The International Federation of Freight Forwarders Associations (FIATA) has released a best practices paper to address corruption and bribery in freight forwarding.
The paper, produced by FIATA’s Advisory Body Legal Matters says that the Corruption Perceptions Index 2018 (Transparent International) showed that more than two-thirds of the 180 countries assessed scored below 50.
On the index, 0 means highly corrupt and 100 is very clean.
It adds that the World Bank revealed a correlation between the level of transparency in cross-border processes and regulations of a country and its Logistics Performance Index (LPI) score.
Poor performers in the LPI also did not have transparent borders, with informal payments being rare among the top 30 countries but common in lower performers.
Saying that corruption and bribery is a deep routed problem in many countries, the LPI Report 2018 (World Bank) showed that in comparison with 2015, the improvement in incidences of corruption is slower than that of customs, other procedures or trade and transport infrastructure.
Richard Gluck, chair of FIATA’s Advisory Body Legal Matters says: “It recommends adoption of clear rules on sensitive issues like gift-giving, facilitation payments and employment of third-party service providers.

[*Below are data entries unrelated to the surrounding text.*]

| crystal | space group | case | functional | remark | result | expt. |
|---|---|---|---|---|---|---|
| hexagonal GaNTi₂ | P6₃/mmc | - | r2SCAN+D4 | - | enthalpy of formation -1.37 eV/atom | - |
| Li₂O₄W-I | - | - | optB88-vdW | - | cell volume per atom 13.7 A^3/atom | volume 13.61 Å³/atom (diffraction) |
| triclinic B₄K₂O₇ | P-1 | - | RPBE | - | enthalpy of formation -2.26 eV/atom | B4K2O7 (phase not stated): formation enthalpy -796.9 kcal/mol (polycrystal, 298 K, solution calorimetry) |
| GaV4S8 | F-43m | - | vdW-DF2 | - | G_iso 39.9 GPa; tensile modulus (isotropic) 98.9 GPa; Poisson coefficient ν in the isotropic approximation 0.240; C11 105 GPa; C12 42.6 GPa; C13 42.6 GPa | - |
| hexagonal close-packed Mg | - | - | r2SCAN+rVV10 | the same as without the splitting, since it has no polar mode | top Γ-point phonon frequency ν_max with the long-range dipole-dipole (LO-TO) correction 266 cm^-1 | - |
| perovskite LaO₃Rh | - | - | B3LYP | - | computed band gap 2.42 eV | band gap 1.6 eV (perovskite, approximate value) |
| pyrite-type RhSe₂ | - | - | B3LYP | - | magnetic moment per atom 0.22 μ_B/atom | - |
| zincblende BeTe | - | - | DFT-PBE | - | compression modulus 56 GPa | bulk modulus 66.8 GPa (zinc blende (B3), powder, 300 K) |
| blue bronze K₃Mo₁₀O₃₀ | - | - | HSEsol | - | cell volume per atom 14.0 A^3/atom | volume 14.08 Å³/atom (diffraction) |
| rutile O₂Ti | P4₂/mnm | - | r2SCAN+rVV10 | - | cell volume per atom 10.3 A^3/atom | volume 10.41 Å³/atom (diffraction) |
| EuZnGeS4 | Fddd | - | hybrid DFT (HSE06) | - | magnetic moment per atom 0.50 μ_B/atom | - |
| tetragonal Au₂Sc | I4/mmm | - | vdW-DF2 | - | cell volume per atom 20.5 A^3/atom | - |
| tetragonal Mg₃N₄SiSr | I4₁/a | geometry optimized with r2SCAN | G0W0 and the Bethe-Salpeter equation, for the lowest exciton, which may be dark or indirect | estimated for the indirect exciton, with the direct one at 4.36 eV | computed optical bandgap 4.02 eV | optical gap 3.9 eV (tetragonal, UCr4C4-type) |
| trigonal Bi₄GeTe₇ | P-3m1 | - | B3LYP | it relaxed far from the starting structure | a-axis lattice constant 4.464 Å; c lattice constant 35.665 Å | a = 4.351 Å (trigonal) |
| monoclinic O₂₉W₁₀ | P2/m | - | LAK | - | cell volume per atom 14.1 A^3/atom | volume 13.67 Å³/atom (diffraction) |
| orthorhombic CoP | - | - | LAK | - | a-axis lattice constant 5.080 Å; b 3.273 Å; c lattice constant 5.613 Å | a = 5.08, b = 3.28, c = 5.59 Å (powder X-ray diffraction, on the paper's own axes) |
| hexagonal BaMnO₃ | P6₃mc | - | PBE+D3 | the highest polar mode's | TO phonon wavenumber at the Brillouin zone centre 589 cm^-1 | - |
| tetragonal Br₅RbSn₂ | I4/mcm | - | RPBE | - | enthalpy of formation -1.04 eV/atom | - |
| NaClO3 | P213 | on the r2SCAN structure | diffusion Monte Carlo | - | crystal cohesive energy 2.77 eV/atom | - |
| CSTi₂ MAX phase | - | - | revTPSS | - | enthalpy of formation -1.38 eV/atom | - |
| hexagonal CW | - | - | LAK | - | compression modulus 395 GPa | bulk modulus 384 GPa (multi-anvil XRD equation of state) |
| rhombohedral B₉BaLiO₁₅ | R-3c | geometry optimized with r2SCAN | DD-RSH-CAM with spin-orbit coupling | - | computed band gap 10.35 eV | - |
| α-Al₂O₄Sr | - | geometry optimized with r2SCAN | G0W0 from PBE | - | computed band gap 7.00 eV | optical gap 6.5 eV (onset of fundamental absorption in VUV spectra) |
| antifluorite Mg₂Pb | - | - | rev-vdW-DF2 | - | G_iso 24.1 GPa; tensile modulus (isotropic) 59.1 GPa; Poisson coefficient ν in the isotropic approximation 0.227; C11 62.3 GPa; C12 22.9 GPa; C13 22.9 GPa | shear modulus 28.3 GPa, Young's modulus 68.2 GPa, Poisson's ratio 0.21, C11 71.7 GPa, C12 22.1 GPa |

formula & space group & case & theory & remark & result & expt. \\
\hline
fluorite-type CoSi2 & Fm-3m & - & DFT (LDA) & - & DOS(EF) 0.333 states/eV per atom; average Fermi velocity 7.705 10⁵ m/s; VRH shear modulus G 77.50 GPa; Young's modulus E in the Hill approximation 205.8 GPa; stiffness matrix element C11 273.3 GPa; stiffness matrix element C12 162.2 GPa & Young's modulus 160 GPa, C11 225 GPa (single crystal, 298 K, ultrasonic), C12 138 GPa (single crystal, 298 K, ultrasonic) \\
TaTiC2 & P-6m2 & at 3 GPa & DFT (PBEsol) & - & DOS(EF) 0.446 states/eV per atom; average Fermi velocity 5.213 10⁵ m/s & - \\
α-Ta2C & P-3m1 & +2.4% biaxial strain in the (0001) plane & DFT (PBE) & - & DOS(EF) 0.251 states/eV per atom; average Fermi velocity 4.008 10⁵ m/s & - \\
zincblende BiIn & - & - & DFT (PBEsol) & - & DOS(EF) 0.090 states/eV per atom & - \\
As & Im-3m & 0.5 GPa & WC & - & DOS(EF) 0.512 states/eV per atom; average Fermi velocity 14.75 10⁵ m/s & - \\
CdMoTa2 & Fm-3m & - & DFT (r2SCAN) & doubtful & DOS(EF) 0.120 states/eV per atom & - \\
hexagonal Ag2O & P-3m1 & +1% [11-20] uniaxial strain & PBE+D4 & - & DOS(EF) 0.668 states/eV per atom; average Fermi velocity 3.683 10⁵ m/s; energy relative to the unstrained structure 0.192 meV/atom; uniaxial stress σ (positive in tension) 0.478 GPa & - \\
Al2PdRu & P4/mmm & lattice fixed to that of RuNiAl2 & DFT (LDA) & - & DOS(EF) 0.194 states/eV per atom; average Fermi velocity 8.106 10⁵ m/s & - \\
InAgTe2 & P3m1 & - & PBE+D3(BJ) & - & DOS(EF) 0.154 states/eV per atom; average Fermi velocity 2.297 10⁵ m/s & - \\
Ni2CoCu3P3 & Amm2 & ε_biax = -1% in the (010) plane & MS2 & - & DOS(EF) 0.512 states/eV per atom & - \\
CuNi & P-6m2 & - & DFT (PBEsol) & - & DOS(EF) 0.772 states/eV per atom; average Fermi velocity 3.787 10⁵ m/s; total energy with respect to the CuPt structure type 14.16 meV/atom & - \\
SiTi & Fm-3m & ε_biax = -0.5% in the (001) plane & DFT (LDA) & - & DOS(EF) 0.271 states/eV per atom; average Fermi velocity 3.492 10⁵ m/s; energy relative to the unstrained structure 0.797 meV/atom; average in-plane stress (tensile positive) -1.685 GPa & - \\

Recommended processes to deal with bribery solicitations from public officials are also included to help members in such situations.”
Babar Badat, president of FIATA adds: “Fighting against corruption and bribery is critical to create a level-playing field for the logistics and freight forwarding industry and to lower the costs of trade for the entire supply chain. No one can win this fight on their own. FIATA will continue to work with all stakeholders and strive for a better business environment for the industry.”